Professional sports may be a business but it is a communal business. It’s a business that inspires, that creates, that furthers and nourishes community and connection. It’s a business that brings out hope, misguided though it may often be. It’s a business that makes you CARE. It’s a business that provides escape from an increasingly fractious world.
When we tune in, it’s not that we’re not aware of the politics or the cutthroat nature of the sport itself or the financial implications. But we are invited to pretend those things aren’t factors, that the people we’re watching on the court or the field or the diamond or the pitch do what they do because they love the game they’re playing and the people paying their salaries do so because they, too, love the game they’re watching. It’s a facade but it’s a noble, romantic facade and to paraphrase Moneyball, how can you not be romantic about sports?

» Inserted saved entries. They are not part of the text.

72
Lattice="-6.6426 4.697 0 -1.6606 -9.394 0 0 0 24.3093" pbc="T T F"
Fe -2.491 -7.046 5.812
Fe -5.812 -4.697 5.812
Fe -0.83 -4.697 5.812
Fe -6.643 -2.349 5.827
Fe -4.152 -2.349 5.812
Fe -1.661 -2.349 5.827
Fe -2.491 0 5.812
Fe -5.812 2.349 5.812
Fe -3.321 2.349 5.827
Co -3.321 -4.697 5.899
Co -4.982 0 5.899
Co 0 0 5.899
Fe -4.152 -5.872 7.846
Fe -1.654 -5.876 7.837
Fe -7.472 -3.522 7.846
Fe -4.989 -3.518 7.837
Fe -2.49 -3.522 7.846
Fe -5.813 -1.175 7.846
Fe -3.314 -1.179 7.837
Fe -0.831 -1.175 7.846
Fe -6.65 1.179 7.837
Fe -4.151 1.175 7.846
Fe -1.668 1.179 7.837
Fe -4.975 3.518 7.837
Fe -2.491 -7.046 9.888
Fe -5.812 -4.697 9.888
Fe -3.321 -4.697 9.888
Fe -0.83 -4.697 9.888
Co -6.643 -2.349 9.888
Fe -4.152 -2.349 9.888
Co -1.661 -2.349 9.888
Fe -4.982 0 9.888
Fe -2.491 0 9.888
Fe 0 0 9.888
Fe -5.812 2.349 9.888
Co -3.321 2.349 9.888
Fe -4.157 -5.872 11.913
Fe -1.666 -5.868 11.918
Fe -7.475 -3.518 11.913
Fe -4.983 -3.522 11.918
Fe -2.493 -3.518 11.913
Fe -5.817 -1.175 11.913
Fe -3.327 -1.17 11.917
Fe -0.835 -1.174 11.913
Fe -6.644 1.175 11.917
Fe -4.153 1.179 11.913
Fe -1.662 1.175 11.918
Fe -4.988 3.527 11.918
Fe -2.497 -7.041 13.961
Fe -5.819 -4.693 13.96
Co -3.328 -4.692 13.955
Fe -0.837 -4.693 13.96
Fe -6.649 -2.344 13.955
Fe -4.158 -2.344 13.96
Fe -1.667 -2.344 13.955
Co -4.988 0.004 13.955
Fe -2.498 0.005 13.96
Co -0.006 0.004 13.955
Fe -5.819 2.352 13.96
Fe -3.328 2.353 13.955
Fe -4.15 -5.851 15.957
Fe -1.657 -5.872 15.986
Fe -7.492 -3.531 15.956
Fe -5.003 -3.509 15.984
Fe -2.51 -3.529 15.955
Fe -5.81 -1.154 15.956
Fe -3.317 -1.175 15.984
Fe -0.828 -1.155 15.956
Fe -6.665 1.187 15.984
Fe -4.172 1.166 15.955
Fe -1.682 1.186 15.987
Fe -4.979 3.521 15.984

A (110) slab with O added as an adsorbate (2 Co, 14 Fe and 1 O atoms, net moment 39.9 μB), relaxed in RPBE with the first 8 atoms held:
17
Lattice="4.9819 0 0 -1.6606 4.697 0 0 0 20.2416" pbc="T T F"
Fe 2.491 0 5.828
Fe -0.83 2.349 5.828
Fe 1.661 2.349 5.839
Co 0 0 5.91
Fe 0.83 1.174 7.854
Fe 3.321 1.174 7.854
Fe 0 3.523 7.854
Fe 2.491 3.523 7.854
Fe 0 0 9.888
Fe 2.491 0 9.919
Fe -0.83 2.348 9.919
Co 1.661 2.348 9.882
Fe 0.773 1.093 11.903
Fe 2.549 3.605 11.903
Fe 3.282 1.202 11.974
Fe 0.04 3.495 11.974
O 1.661 2.349 12.965

A (110) slab with O added as an adsorbate (2 Co, 14 Fe and 1 O atoms, net moment 39.9 μB), relaxed in RPBE with the first 8 atoms held:
17
Lattice="4.9819 0 0 -1.6606 4.697 0 0 0 20.2416" pbc="T T F"
Fe 2.491 0 5.828
Fe -0.83 2.349 5.828
Fe 1.661 2.349 5.839
Co 0 0 5.91
Fe 0.83 1.174 7.854
Fe 3.321 1.174 7.854
Fe 0 3.523 7.854
Fe 2.491 3.523 7.854
Fe 0 0 9.918
Fe 2.491 0 9.893
Fe -0.83 2.349 9.879
Co 1.661 2.349 9.923
Fe 3.273 1.102 11.925
Fe 0.048 3.595 11.925
Fe 0.799 1.204 11.953
Fe 2.522 3.493 11.953
O -0.83 2.349 12.995

A (110) slab with O added as an adsorbate (2 Co, 14 Fe and 1 O atoms, net moment 39.8 μB), relaxed in RPBE with the first 8 atoms held:
17
Lattice="4.9819 0 0 -1.6606 4.697 0 0 0 20.2416" pbc="T T F"
Fe 2.491 0 5.828
Fe -0.83 2.349 5.828
Fe 1.661 2.349 5.839
Co 0 0 5.91
Fe 0.83 1.174 7.854
Fe 3.321 1.174 7.854
Fe 0 3.523 7.854
Fe 2.491 3.523 7.854
Fe 0.005 0.011 9.898
Fe 2.491 0.003 9.889
Fe -0.821 2.345 9.92
Co 1.65 2.343 9.901
Fe 2.497 3.509 11.829
Fe 0.756 1.232 11.964
Fe 3.291 1.194 11.959
Fe -0.036 3.548 11.96
O 2.036 0.319 13.057

A (110) slab (2 Co and 14 Fe atoms, net moment 40.4 μB), relaxed in RPBE with the first 8 atoms held:
16
Lattice="4.9819 0 0 -1.6606 4.697 0 0 0 20.2416" pbc="T T F"
Fe 2.491 0 5.828
Fe -0.83 2.349 5.828
Fe 1.661 2.349 5.839
Co 0 0 5.91
Fe 0.83 1.174 7.854
Fe 3.321 1.174 7.854
Fe 0 3.523 7.854
Fe 2.491 3.523 7.854
Fe 2.488 0.002 9.909
Fe 4.979 0.003 9.907
Co 1.657 2.349 9.908
Fe 4.148 2.351 9.909
Fe 0.832 1.189 11.909
Fe 3.327 1.172 11.933
Fe -0.018 3.533 11.933
Fe 2.477 3.515 11.904

A (110) slab with CO added as an adsorbate (1 C, 2 Co, 14 Fe and 1 O atoms, net moment 38.8 μB), relaxed in RPBE with the first 8 atoms held:
18
Lattice="4.9819 0 0 -1.6606 4.697 0 0 0 20.2416" pbc="T T F"
Fe 2.491 0 5.828
Fe -0.83 2.349 5.828
Fe 1.661 2.349 5.839
Co 0 0 5.91
Fe 0.83 1.174 7.854
Fe 3.321 1.174 7.854
Fe 0 3.523 7.854
Fe 2.491 3.523 7.854
Fe -0.828 2.344 9.891
Co 1.658 2.35 9.921
Fe -1.655 4.693 9.916
Fe 0.835 4.697 9.891
Fe 3.328 1.169 11.87
Fe -0.008 3.528 11.887
Fe 0.834 1.177 11.953
Fe 2.489 3.518 11.953
C 0.043 3.484 13.667
O 0.067 3.463 14.837

A (110) slab with CO added as an adsorbate (1 C, 2 Co, 14 Fe and 1 O atoms, net moment 38.9 μB), relaxed in RPBE with the first 8 atoms held:
18
Lattice="4.9819 0 0 -1.6606 4.697 0 0 0 20.2416" pbc="T T F"
Fe 3.332 1.167 5.831
Fe -0.011 3.53 5.831
Fe 0.839 1.186 5.856
Fe 2.482 3.511 5.856
Fe 0 0 7.854
Fe 2.491 0 7.854
Fe -0.83 2.349 7.854
Co 1.661 2.349 7.854
Fe 0.827 1.168 9.896
Fe 3.315 1.18 9.913
Fe 0.008 3.518 9.914
Fe 2.496 3.529 9.896
Co 0.002 0.001 11.817
Fe 1.663 2.349 11.877
Fe 2.493 0 11.971
Fe -0.828 2.349 11.971
C 1.676 2.349 13.661
O 1.684 2.349 14.832

A (110) slab with CO added as an adsorbate (1 C, 2 Co, 14 Fe and 1 O atoms, net moment 38.9 μB), relaxed in RPBE with the first 8 atoms held:
18
Lattice="4.9819 0 0 -1.6606 4.697 0 0 0 20.2416" pbc="T T F"
Fe 3.332 1.167 5.831
Fe -0.011 3.53 5.831
Fe 0.839 1.186 5.856
Fe 2.482 3.511 5.856
Fe 0 0 7.854
Fe 2.491 0 7.854
Fe -0.83 2.349 7.854
Co 1.661 2.349 7.854
Fe 0.826 1.178 9.914
Fe 3.311 1.175 9.893
Fe 0.006 3.521 9.891
Fe 2.492 3.517 9.915
Fe 2.489 0.001 11.876
Fe -0.831 2.35 11.895
Co 3.318 4.694 11.855
Fe 1.658 2.348 11.993
C -0.775 2.357 13.686
O -0.74 2.363 14.855

A (110) slab (3 Co and 21 Fe atoms, net moment 62.3 μB), relaxed in r2SCAN with the first 12 atoms held:
24
Lattice="4.9309 0 0 -1.6436 4.6489 0 0 0 24.2053" pbc="T T F"
Fe 3.267 1.176 5.789
Fe 0.02 3.473 5.789
Fe 0.801 1.133 5.855
Fe 2.486 3.516 5.855
Co 0 0 7.832
Fe 2.465 0 7.817
Fe -0.822 2.324 7.817
Fe 1.644 2.324 7.827
Fe 0.822 1.162 9.846
Fe 3.287 1.162 9.846
Fe 0 3.487 9.846
Fe 2.465 3.487 9.846
Fe 0 0 11.857
Fe 2.465 0 11.862
Fe -0.822 2.324 11.862
Co 1.644 2.324 11.854
Fe 0.823 1.164 13.874
Fe 3.28 1.167 13.89
Fe 0.007 3.482 13.89
Fe 2.465 3.485 13.874
Co 0 0 15.807
Fe 2.465 0 15.906
Fe -0.822 2.324 15.906
Fe 1.644 2.324 15.879

A (110) slab with H added as an adsorbate (9 Co, 63 Fe and 1 H atoms, net moment 187 μB), relaxed in r2SCAN with the first 36 atoms held:
73
Lattice="-6.5746 4.6489 0 -1.6436 -9.2979 0 0 0 24.2053" pbc="T T F"
Fe -2.465 -6.973 5.798
Fe -5.753 -4.649 5.798
Fe -0.822 -4.649 5.798
Fe -6.575 -2.324 5.824
Fe -4.109 -2.324 5.798
Fe -1.644 -2.324 5.824
Fe -2.465 0 5.798
Fe -5.753 2.324 5.798
Fe -3.287 2.324 5.824
Co -3.287 -4.649 5.897
Co -4.931 0 5.897
Co 0 0 5.897
Fe -4.11 -5.812 7.83
Fe -1.637 -5.816 7.816
Fe -7.396 -3.486 7.83
Fe -4.938 -3.482 7.816
Fe -2.465 -3.486 7.83
Fe -5.754 -1.163 7.83
Fe -3.28 -1.167 7.816
Fe -0.823 -1.163 7.83
Fe -6.582 1.167 7.816
Fe -4.108 1.163 7.83
Fe -1.651 1.167 7.816
Fe -4.924 3.482 7.816
Fe -2.465 -6.973 9.846
Fe -5.753 -4.649 9.846
Fe -3.287 -4.649 9.846
Fe -0.822 -4.649 9.846
Co -6.575 -2.324 9.846
Fe -4.109 -2.324 9.846
Co -1.644 -2.324 9.846
Fe -4.931 0 9.846
Fe -2.465 0 9.846
Fe 0 0 9.846
Fe -5.753 2.324 9.846
Co -3.287 2.324 9.846
Fe -4.111 -5.815 11.852
Fe -1.645 -5.809 11.861
Fe -7.393 -3.484 11.856
Fe -4.926 -3.49 11.863
Fe -2.46 -3.481 11.856
Fe -5.756 -1.17 11.856
Fe -3.29 -1.161 11.861
Fe -0.823 -1.167 11.856
Fe -6.57 1.159 11.863
Fe -4.106 1.166 11.852
Fe -1.641 1.161 11.862
Fe -4.93 3.486 11.862
Fe -2.464 -6.973 13.885
Fe -5.751 -4.651 13.89
Co -3.284 -4.65 13.871
Fe -6.575 -2.332 13.884
Fe -4.106 -2.327 13.887
Fe -1.637 -2.322 13.884
Fe -7.393 -0.002 13.887
Co -4.929 -0.003 13.871
Fe -2.465 -0.001 13.885
Fe -5.75 2.324 13.89
Fe -3.284 2.322 13.878
Co -6.571 4.646 13.866
Fe -4.081 -5.787 15.848
Fe -2.479 -3.518 15.847
Fe -5.728 -1.139 15.847
Fe -4.122 1.128 15.848
Fe -1.616 -5.822 15.915
Fe -7.412 -3.51 15.873
Fe -4.948 -3.471 15.913
Fe -3.267 -1.185 15.915
Fe -0.805 -1.139 15.873
Fe -6.595 1.173 15.913
Fe -1.649 1.166 15.904
Fe -4.893 3.46 15.906
H -0.388 0.274 16.878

The Mavs forgot that this week. They forgot about the romance of sport, the communal feelings sport imbues in us, the pride that comes from watching a generational talent wear YOUR team’s jersey, the sense of earned accomplishment when YOUR team and YOUR players fight through hardship to reach the top. We PARTICIPATE in the winning and the losing and maybe even more importantly, in the BUILDING. That’s particularly true of this specific fanbase more than most because we won and lost and strove and failed and BUILT and ultimately claimed glory with that one generational talent before. The love and connection between this city and Dirk Nowitzki is almost unparalleled in recent sports history. We had THAT GUY and he was OUR GUY and we stuck with him and he stuck with us and it made the title in 2011 all the more sweeter and fulfilling.
Dirk informs Maverick fandom and our relationship with Luka and somehow, Nico Harrison and the Mavs’ organization lost sight of how special it was to root for Luka. At the press conference yesterday, Nico said of the anger and frustration from Mavs fans, “When we win, I believe the frustration will go away.” And he might be right! But I can’t tell you how many people I’ve heard say something to the effect of, “I’d rather never win a title with Luka than win three without him.” I’m currently thinking about that myself. Maybe that’s hyperbolic and maybe that fades with time and wins but I’m not sure it does and I’m not sure it should. Because winning is cool and great and all but there’s something special about having a THAT GUY on YOUR team and watching him night in and out and the romantic in me says that’s more important than a mercenary title could ever be. The current regime in charge of the Mavericks doesn’t believe in the romance of sports and that’s even more devastating than the trade itself.